Copy the lines exactly as they appear, starting with the first line of the records and ending with the line that contains "Bi2Se3 (P21/m), relaxed".
----------------
Relaxed structures: Bi2Se3

In Bi2Se3, every Se atom was replaced by S or Te. Each began in the structure of Bi2Se3, and the atoms and the lattice relaxed within its symmetry.

Bi2Se3 (P21/m), relaxed in WC (SIESTA):
{"group": "P2_1/m", "cell": {"a": 7.09, "b": 4.145, "c": 10.19, "beta": 93.0}, "sites": [["Bi", "2e", 0.1034, 0.25, 0.8559], ["Bi", "2e", 0.2544, 0.75, 0.52], ["Se", "2e", 0.0808, 0.25, 0.3308], ["Se", "2e", 0.2555, 0.75, 0.025], ["Se", "2e", 0.4378, 0.25, 0.6778]]}

Bi2S3 (P21/m), relaxed in r2SCAN (our DFT code):
{"group": "P2_1/m", "cell": {"a": 7.42, "b": 4.038, "c": 9.807, "beta": 92.44}, "sites": [["Bi", "2e", 0.1072, 0.25, 0.8583], ["Bi", "2e", 0.2527, 0.75, 0.4995], ["S", "2e", 0.0344, 0.25, 0.3354], ["S", "2e", 0.2158, 0.75, 0.0339], ["S", "2e", 0.4049, 0.25, 0.649]]}

Bi2S3 (P21/m), relaxed in PBEsol (our DFT code):
{"group": "P2_1/m", "cell": {"a": 7.218, "b": 3.999, "c": 9.763, "beta": 91.39}, "sites": [["Bi", "2e", 0.104, 0.25, 0.8548], ["Bi", "2e", 0.2527, 0.75, 0.4988], ["S", "2e", 0.05, 0.25, 0.3349], ["S", "2e", 0.2258, 0.75, 0.0237], ["S", "2e", 0.4072, 0.25, 0.6537]]}

Bi2S3 (P21/m), relaxed in HSE06 (our DFT code) (doubtful: it relaxed to a cell whose proportions differ from the given one's by over 8%):
{"group": "P2_1/m", "cell": {"a": 7.841, "b": 4.025, "c": 9.435, "beta": 94.81}, "sites": [["Bi", "2e", 0.1191, 0.25, 0.8654], ["Bi", "2e", 0.2532, 0.75, 0.4907], ["S", "2e", 0.0005, 0.75, 0.6632], ["S", "2e", 0.1933, 0.75, 0.0641], ["S", "2e", 0.3996, 0.25, 0.6399]]}

Bi2Te3 (P21/m), relaxed in HSE06 (our DFT code):
{"group": "P2_1/m", "cell": {"a": 7.791, "b": 4.384, "c": 11.044, "beta": 90.6}, "sites": [["Bi", "2e", 0.0841, 0.75, 0.1493], ["Bi", "2e", 0.2469, 0.25, 0.4774], ["Te", "2e", 0.0811, 0.75, 0.6675], ["Te", "2e", 0.2467, 0.25, 0.9983], ["Te", "2e", 0.4152, 0.75, 0.3309]]}

Bi2Te3 (P21/m), relaxed in WC (SIESTA):
{"group": "P2_1/m", "cell": {"a": 7.347, "b": 4.353, "c": 10.843, "beta": 91.66}, "sites": [["Bi", "2e", 0.0906, 0.25, 0.8528], ["Bi", "2e", 0.2517, 0.75, 0.5291], ["Te", "2e", 0.1008, 0.25, 0.3279], ["Te", "2e", 0.2734, 0.75, 0.0128], ["Te", "2e", 0.4426, 0.25, 0.6852]]}

Bi2S3 (P21/m), held on the lattice of Bi2Se3, relaxed in HSE06 (our DFT code):
{"group": "P2_1/m", "cell": {"a": 7.548, "b": 4.148, "c": 10.385, "beta": 90.77}, "sites": [["Bi", "2e", 0.0858, 0.75, 0.1489], ["Bi", "2e", 0.2452, 0.25, 0.4931], ["S", "2e", 0.0377, 0.75, 0.6629], ["S", "2e", 0.2051, 0.25, 0.9974], ["S", "2e", 0.3854, 0.75, 0.3647]]}
Relaxed structures: BaSrMgH6

In BaSrMgH6, every Ba atom was replaced by Ca or Pb. Each began in the structure of BaSrMgH6, and the atoms and the lattice relaxed within its symmetry.

BaSrMgH6 (P3m1), relaxed in HSE06 (VASP):
{"group": "P3m1", "cell": {"a": 5.577, "c": 4.367}, "sites": [["Ba", "1c", "2/3", "1/3", 0.7317], ["H", "3d", 0.1753, 0.3506, 0.7715], ["H", "3d", 0.3459, 0.173, 0.2313], ["Mg", "1a", 0, 0, 0.004], ["Sr", "1b", "1/3", "2/3", 0.2557]]}

BaSrMgH6 (P3m1), relaxed in PBEsol (VASP):
{"group": "P3m1", "cell": {"a": 5.516, "c": 4.317}, "sites": [["Ba", "1c", "2/3", "1/3", 0.7318], ["H", "3d", 0.1771, 0.3543, 0.7688], ["H", "3d", 0.3498, 0.1749, 0.2331], ["Mg", "1a", 0, 0, 0.0038], ["Sr", "1b", "1/3", "2/3", 0.2588]]}

BaSrMgH6 (P3m1), relaxed in N12 (VASP):
{"group": "P3m1", "cell": {"a": 5.505, "c": 4.322}, "sites": [["Ba", "1c", "2/3", "1/3", 0.7314], ["H", "3d", 0.1754, 0.3507, 0.7707], ["H", "3d", 0.3462, 0.1731, 0.232], ["Mg", "1a", 0, 0, 0.005], ["Sr", "1b", "1/3", "2/3", 0.2555]]}

BaSrMgH6 (P3m1), relaxed in LAK (VASP):
{"group": "P3m1", "cell": {"a": 5.623, "c": 4.42}, "sites": [["Ba", "1c", "2/3", "1/3", 0.7295], ["H", "3d", 0.1741, 0.3482, 0.7739], ["H", "3d", 0.3419, 0.171, 0.2302], ["Mg", "1a", 0, 0, 0.0045], ["Sr", "1b", "1/3", "2/3", 0.2536]]}

BaSrMgH6 (P3m1), relaxed in HSEsol (VASP):
{"group": "P3m1", "cell": {"a": 5.521, "c": 4.321}, "sites": [["Ba", "1c", "2/3", "1/3", 0.7315], ["H", "3d", 0.1763, 0.3527, 0.7697], ["H", "3d", 0.348, 0.174, 0.2325], ["Mg", "1a", 0, 0, 0.0037], ["Sr", "1b", "1/3", "2/3", 0.2584]]}

BaSrMgH6 (P3m1), relaxed in WC (SIESTA):
{"group": "P3m1", "cell": {"a": 5.553, "c": 4.326}, "sites": [["Ba", "1c", "2/3", "1/3", 0.7316], ["H", "3d", 0.1773, 0.3546, 0.7677], ["H", "3d", 0.3498, 0.1749, 0.2345], ["Mg", "1a", 0, 0, 0.0045], ["Sr", "1b", "1/3", "2/3", 0.257]]}

SrCaMgH6 (P3m1), unstable to distortion according to a learned potential, relaxed in HSE06 (VASP):
{"group": "P3m1", "cell": {"a": 5.377, "c": 4.043}, "sites": [["Ca", "1c", "2/3", "1/3", 0.7454], ["H", "3d", 0.1781, 0.3561, 0.76], ["H", "3d", 0.3621, 0.1811, 0.238], ["Mg", "1a", 0, 0, 0.9959], ["Sr", "1b", "1/3", "2/3", 0.2647]]}

SrCaMgH6 (P3m1), unstable to distortion according to a learned potential, relaxed in PBEsol (VASP):
{"group": "P3m1", "cell": {"a": 5.321, "c": 4.007}, "sites": [["Ca", "1c", "2/3", "1/3", 0.7444], ["H", "3d", 0.1799, 0.3599, 0.7586], ["H", "3d", 0.3661, 0.1831, 0.2399], ["Mg", "1a", 0, 0, 0.9957], ["Sr", "1b", "1/3", "2/3", 0.2643]]}

SrCaMgH6 (P3m1), unstable to distortion according to a learned potential, relaxed in r2SCAN (VASP):
{"group": "P3m1", "cell": {"a": 5.376, "c": 4.042}, "sites": [["Ca", "1c", "2/3", "1/3", 0.7447], ["H", "3d", 0.1776, 0.3552, 0.7612], ["H", "3d", 0.3617, 0.1808, 0.2367], ["Mg", "1a", 0, 0, 0.9958], ["Sr", "1b", "1/3", "2/3", 0.2659]]}

SrCaMgH6 (P3m1), unstable to distortion according to a learned potential, relaxed in N12 (VASP):
{"group": "P3m1", "cell": {"a": 5.288, "c": 4.0}, "sites": [["Ca", "1c", "2/3", "1/3", 0.7468], ["H", "3d", 0.1785, 0.357, 0.7592], ["H", "3d", 0.3634, 0.1817, 0.2385], ["Mg", "1a", 0, 0, 0.9949], ["Sr", "1b", "1/3", "2/3", 0.2652]]}

SrCaMgH6 (P3m1), unstable to distortion according to a learned potential, relaxed in LDA (ABINIT):
{"group": "P3m1", "cell": {"a": 5.243, "c": 3.965}, "sites": [["Ca", "1c", "2/3", "1/3", 0.7438], ["H", "3d", 0.1806, 0.3611, 0.7579], ["H", "3d", 0.3677, 0.1839, 0.2407], ["Mg", "1a", 0, 0, 0.9958], ["Sr", "1b", "1/3", "2/3", 0.2644]]}

SrCaMgH6 (P3m1), unstable to distortion according to a learned potential, relaxed in LAK (VASP):
{"group": "P3m1", "cell": {"a": 5.392, "c": 4.07}, "sites": [["Ca", "1c", "2/3", "1/3", 0.7494], ["H", "3d", 0.1768, 0.3536, 0.7609], ["H", "3d", 0.3607, 0.1804, 0.2354], ["Mg", "1a", 0, 0, 0.9952], ["Sr", "1b", "1/3", "2/3", 0.2665]]}

SrCaMgH6 (P3m1), unstable to distortion according to a learned potential, relaxed in HSEsol (VASP):
{"group": "P3m1", "cell": {"a": 5.325, "c": 4.009}, "sites": [["Ca", "1c", "2/3", "1/3", 0.744], ["H", "3d", 0.1791, 0.3581, 0.7591], ["H", "3d", 0.364, 0.182, 0.2394], ["Mg", "1a", 0, 0, 0.9962], ["Sr", "1b", "1/3", "2/3", 0.2644]]}

SrCaMgH6 (P3m1), unstable to distortion according to a learned potential, relaxed in WC (SIESTA):
{"group": "P3m1", "cell": {"a": 5.353, "c": 4.006}, "sites": [["Ca", "1c", "2/3", "1/3", 0.747], ["H", "3d", 0.1801, 0.3602, 0.7573], ["H", "3d", 0.3666, 0.1833, 0.2406], ["Mg", "1a", 0, 0, 0.9947], ["Sr", "1b", "1/3", "2/3", 0.2647]]}

SrPbMgH6 (P3m1), relaxed in PBEsol (VASP):
{"group": "P3m1", "cell": {"a": 5.463, "c": 4.125}, "sites": [["H", "3d", 0.1822, 0.3644, 0.7742], ["H", "3d", 0.3426, 0.1713, 0.2711], ["Mg", "1a", 0, 0, 0.9645], ["Pb", "1c", "2/3", "1/3", 0.64], ["Sr", "1b", "1/3", "2/3", 0.2598]]}

SrPbMgH6 (P3m1), relaxed in r2SCAN (VASP):
{"group": "P3m1", "cell": {"a": 5.562, "c": 4.179}, "sites": [["H", "3d", 0.1785, 0.357, 0.7821], ["H", "3d", 0.3423, 0.1712, 0.2718], ["Mg", "1a", 0, 0, 0.9661], ["Pb", "1c", "2/3", "1/3", 0.6154], ["Sr", "1b", "1/3", "2/3", 0.2569]]}

SrPbMgH6 (P3m1), relaxed in N12 (VASP):
{"group": "P3m1", "cell": {"a": 5.447, "c": 4.112}, "sites": [["H", "3d", 0.1802, 0.3603, 0.7745], ["H", "3d", 0.3401, 0.1701, 0.2698], ["Mg", "1a", 0, 0, 0.9667], ["Pb", "1c", "2/3", "1/3", 0.6427], ["Sr", "1b", "1/3", "2/3", 0.2577]]}

SrPbMgH6 (P3m1), relaxed in LDA (ABINIT):
{"group": "P3m1", "cell": {"a": 5.389, "c": 4.087}, "sites": [["H", "3d", 0.1831, 0.3662, 0.7731], ["H", "3d", 0.3418, 0.1709, 0.2704], ["Mg", "1a", 0, 0, 0.9647], ["Pb", "1c", "2/3", "1/3", 0.6438], ["Sr", "1b", "1/3", "2/3", 0.261]]}

SrPbMgH6 (P3m1), relaxed in LAK (VASP):
{"group": "P3m1", "cell": {"a": 5.613, "c": 4.248}, "sites": [["H", "3d", 0.1767, 0.3535, 0.7851], ["H", "3d", 0.3396, 0.1698, 0.2688], ["Mg", "1a", 0, 0, 0.9733], ["Pb", "1c", "2/3", "1/3", 0.6133], ["Sr", "1b", "1/3", "2/3", 0.2515]]}

SrPbMgH6 (P3m1), relaxed in HSEsol (VASP):
{"group": "P3m1", "cell": {"a": 5.489, "c": 4.124}, "sites": [["H", "3d", 0.1808, 0.3616, 0.7772], ["H", "3d", 0.3436, 0.1718, 0.2732], ["Mg", "1a", 0, 0, 0.9627], ["Pb", "1c", "2/3", "1/3", 0.6273], ["Sr", "1b", "1/3", "2/3", 0.2587]]}

SrPbMgH6 (P3m1), relaxed in WC (SIESTA):
{"group": "P3m1", "cell": {"a": 5.515, "c": 4.138}, "sites": [["H", "3d", 0.1829, 0.3658, 0.7764], ["H", "3d", 0.341, 0.1705, 0.2729], ["Mg", "1a", 0, 0, 0.9579], ["Pb", "1c", "2/3", "1/3", 0.6348], ["Sr", "1b", "1/3", "2/3", 0.2596]]}

SrPbMgH6 (P3m1), held on the lattice of BaSrMgH6, relaxed in HSE06 (VASP):
{"group": "P3m1", "cell": {"a": 5.577, "c": 4.367}, "sites": [["H", "3d", 0.1785, 0.357, 0.7883], ["H", "3d", 0.3429, 0.1714, 0.2754], ["Mg", "1a", 0, 0, 0.9626], ["Pb", "1c", "2/3", "1/3", 0.6032], ["Sr", "1b", "1/3", "2/3", 0.243]]}

SrPbMgH6 (P3m1), held on the lattice of BaSrMgH6, relaxed in PBEsol (VASP):
{"group": "P3m1", "cell": {"a": 5.516, "c": 4.318}, "sites": [["H", "3d", 0.1816, 0.3632, 0.7819], ["H", "3d", 0.3418, 0.1709, 0.2734], ["Mg", "1a", 0, 0, 0.9635], ["Pb", "1c", "2/3", "1/3", 0.6187], ["Sr", "1b", "1/3", "2/3", 0.2521]]}

SrPbMgH6 (P3m1), held on the lattice of BaSrMgH6, relaxed in r2SCAN (VASP):
{"group": "P3m1", "cell": {"a": 5.585, "c": 4.371}, "sites": [["H", "3d", 0.1778, 0.3556, 0.7898], ["H", "3d", 0.3422, 0.1711, 0.2736], ["Mg", "1a", 0, 0, 0.9654], ["Pb", "1c", "2/3", "1/3", 0.6003], ["Sr", "1b", "1/3", "2/3", 0.2444]]}

SrPbMgH6 (P3m1), held on the lattice of BaSrMgH6, relaxed in N12 (VASP):
{"group": "P3m1", "cell": {"a": 5.505, "c": 4.322}, "sites": [["H", "3d", 0.1793, 0.3585, 0.7847], ["H", "3d", 0.3401, 0.17, 0.2722], ["Mg", "1a", 0, 0, 0.9642], ["Pb", "1c", "2/3", "1/3", 0.6168], ["Sr", "1b", "1/3", "2/3", 0.248]]}

SrPbMgH6 (P3m1), held on the lattice of BaSrMgH6, relaxed in LDA (ABINIT):
{"group": "P3m1", "cell": {"a": 5.458, "c": 4.284}, "sites": [["H", "3d", 0.1824, 0.3649, 0.7813], ["H", "3d", 0.3407, 0.1704, 0.2728], ["Mg", "1a", 0, 0, 0.9636], ["Pb", "1c", "2/3", "1/3", 0.6199], ["Sr", "1b", "1/3", "2/3", 0.2539]]}

SrPbMgH6 (P3m1), held on the lattice of BaSrMgH6, relaxed in LAK (VASP):
{"group": "P3m1", "cell": {"a": 5.623, "c": 4.421}, "sites": [["H", "3d", 0.1759, 0.3518, 0.7925], ["H", "3d", 0.339, 0.1695, 0.2708], ["Mg", "1a", 0, 0, 0.9738], ["Pb", "1c", "2/3", "1/3", 0.6005], ["Sr", "1b", "1/3", "2/3", 0.2358]]}

SrPbMgH6 (P3m1), held on the lattice of BaSrMgH6, relaxed in HSEsol (VASP):
{"group": "P3m1", "cell": {"a": 5.521, "c": 4.321}, "sites": [["H", "3d", 0.1803, 0.3606, 0.7845], ["H", "3d", 0.3431, 0.1715, 0.2755], ["Mg", "1a", 0, 0, 0.9613], ["Pb", "1c", "2/3", "1/3", 0.6099], ["Sr", "1b", "1/3", "2/3", 0.2491]]}

SrPbMgH6 (P3m1), held on the lattice of BaSrMgH6, relaxed in WC (SIESTA):
{"group": "P3m1", "cell": {"a": 5.553, "c": 4.327}, "sites": [["H", "3d", 0.1823, 0.3647, 0.7835], ["H", "3d", 0.3406, 0.1703, 0.2748], ["Mg", "1a", 0, 0, 0.9578], ["Pb", "1c", "2/3", "1/3", 0.6173], ["Sr", "1b", "1/3", "2/3", 0.2502]]}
----------------
Solution:
Relaxed structures: Bi2Se3

In Bi2Se3, every Se atom was replaced by S or Te. Each began in the structure of Bi2Se3, and the atoms and the lattice relaxed within its symmetry.

Bi2Se3 (P21/m), relaxed in WC (SIESTA):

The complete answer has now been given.